Candidates for the post of Assistant Professor should possess NET/SLET or Ph.D. in the relevant discipline as specified above.
Teaching experience and evidence of research work are desirable.

          5.  Thus a candidate should hold Masters Degree securing at least 55% marks and Ph.D. Degree in any relevant area of Computer Science / Information Technology as the minimum qualification for the post of Assistant Professor. The petitioner did not possess Ph.D. Degree as on the date of notification, i.e., 23.04.2011 or the last date 10.6.2011 prescribed for submission of applications. The petitioner states that by the said date, he had submitted thesis and that the degree was awarded to him on 29.11.2011.
6.  Fortuitously, selections pursuant to the notification were not finalized for over one and half years. Taking advantage of the same, the petitioner approached the University to treat him as qualified and eligible for the post as he had acquired the qualification before the interviews were held. The University is reportedly not considering his application on the ground that he did not hold Ph.D. Degree as on the date of notification. The petitioner has therefore filed this writ petition seeking Mandamus to direct the University to interview him treating him as qualified for the post of Assistant Professor.
          7.  Sri K. Rathangapani Reddy, learned counsel appearing for the petitioner would strenuously argue that the petitioner cannot be treated as unqualified for the post. According to him there is no stipulation in the Recruitment Notification that a candidate should hold Ph.D. Degree as on the date of notification and unless a cut off date is mentioned, qualification acquired subsequent to the notification, but before the selection, should be taken into consideration. Therefore, the petitioner should be treated as qualified for the post.

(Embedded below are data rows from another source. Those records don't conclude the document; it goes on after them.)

- In$_{3}$Ca$_{2}$As$_{2}$S$_{2}$ in R$\bar{3}$m, neutral $\mathrm{V_{S}}$ center, S-rich conditions: ML-r2SCAN+rVV10 formation energy 4.77 eV
- Ca2(O2)F2 in R3, (02-21) surface: ML-r2SCAN E$_{surf}$ 0.72 J m-2
- Ca$_{3}$Ag$_{2}$Ga$_{4}$ in C2/m: ML-r2SCAN bulk modulus B 53 GPa
- Rh2P on AlN(0001): ML-r2SCAN with HSE06 band edges (remark: this method failed a lab check) barrier height Φ$_{Bn}$ 2.23 eV
- Ir (001) on Nb-terminated Nb$_{2}$AlC (0001) (211 MAX type): ML-r2SCAN+rVV10 (remark: this method failed a lab check) work of interfacial separation per unit area 6.59 J m-2
- BaGeAs2F14 in Pnma, (011) surface: ML-r2SCAN+rVV10 VBM depth below vacuum 9.05 eV
- Ta$_{4}$GeTe in P4/nmm: ML-r2SCAN+rVV10 bulk modulus B 85 GPa
- ZrSc$_{9}$B$_{2}$C$_{8}$ in P2/m: ML-r2SCAN mean linear CTE at 300 K 6.6 ppm/°C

          8.  The aforesaid contention is without substance. It is true that no cut-off date for eligibility is mentioned in the notification. But, it is always not necessary that a cut-off date should be mentioned in the notification. It is entirely a matter of discretion of the employer to fix or not to fix a date for acquiring the eligibility requirements. If the employer feels that it would be in the interest of the Organisation to prescribe a date other than the  date of notification, he can do so, and in that event the relevant date will be the date so fixed. If no cut off date is mentioned, by inference it is reasonable to treat the last date appointed for submission of applications as the relevant date.

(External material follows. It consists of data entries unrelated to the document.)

Estimates, from a fitted model

Each compound, then its ML-estimated atomic volume [Å³]
ZnH₆CO₆: 9.01
SrSbPd: 26.5
Ag₂MgSiO₄: 12.80
K2Ge4PdS4N4: 19.81
MnAsS: 17.96
Mg₄SiO₆: 9.93
H₈C₂SeS₂I₂N₄: 15.53
CrPt₂O: 12.86
Ba₂FeMn₂F₁₂: 14.05
Ba₅Fe₄Se₁₁: 28.3
H3C5NCl2: 13.17
YbGaRh: 18.24
In₀.₅₂Si₀.₄₈: 23.2
Cu₃AsO₄: 12.17
RbSbI₄O₁₂: 16.40
CuH6Ba4Te2O14 (P-1): 12.79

amorphous ZrO2-Y2O3 (29.9 mol% Y2O3, balance ZrO2) by ML-r2SCAN with HSE06's shift (remark: a learned potential made the glass; this method failed a lab check) -> predicted Tauc gap energy E_T 5.2 eV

9.  In the prospectus, it was stipulated that a candidate to be eligible for the post should have Ph.D. Degree besides a minimum of 55% marks in the Masters Degree as the minimum qualifications required for the post. The said requirement is indicative of mandatory character and its operation in praesenti.  The notification does not / is not capable of being construed as giving leverage to relax the in praesenti requirement and permit satisfaction of the requirements later in point of time. Any other construction will lead to absurd results. Firstly it would result in the filing of applications by unqualified persons and keep the applications alive until they acquire the required qualifications. It would confer unfair advantage on such applicants at the cost of others who are prevented from applying due to unawareness and thus deprive them of their right for seeking appointment. Such a situation can neither be contemplated nor countenanced in matters of employment.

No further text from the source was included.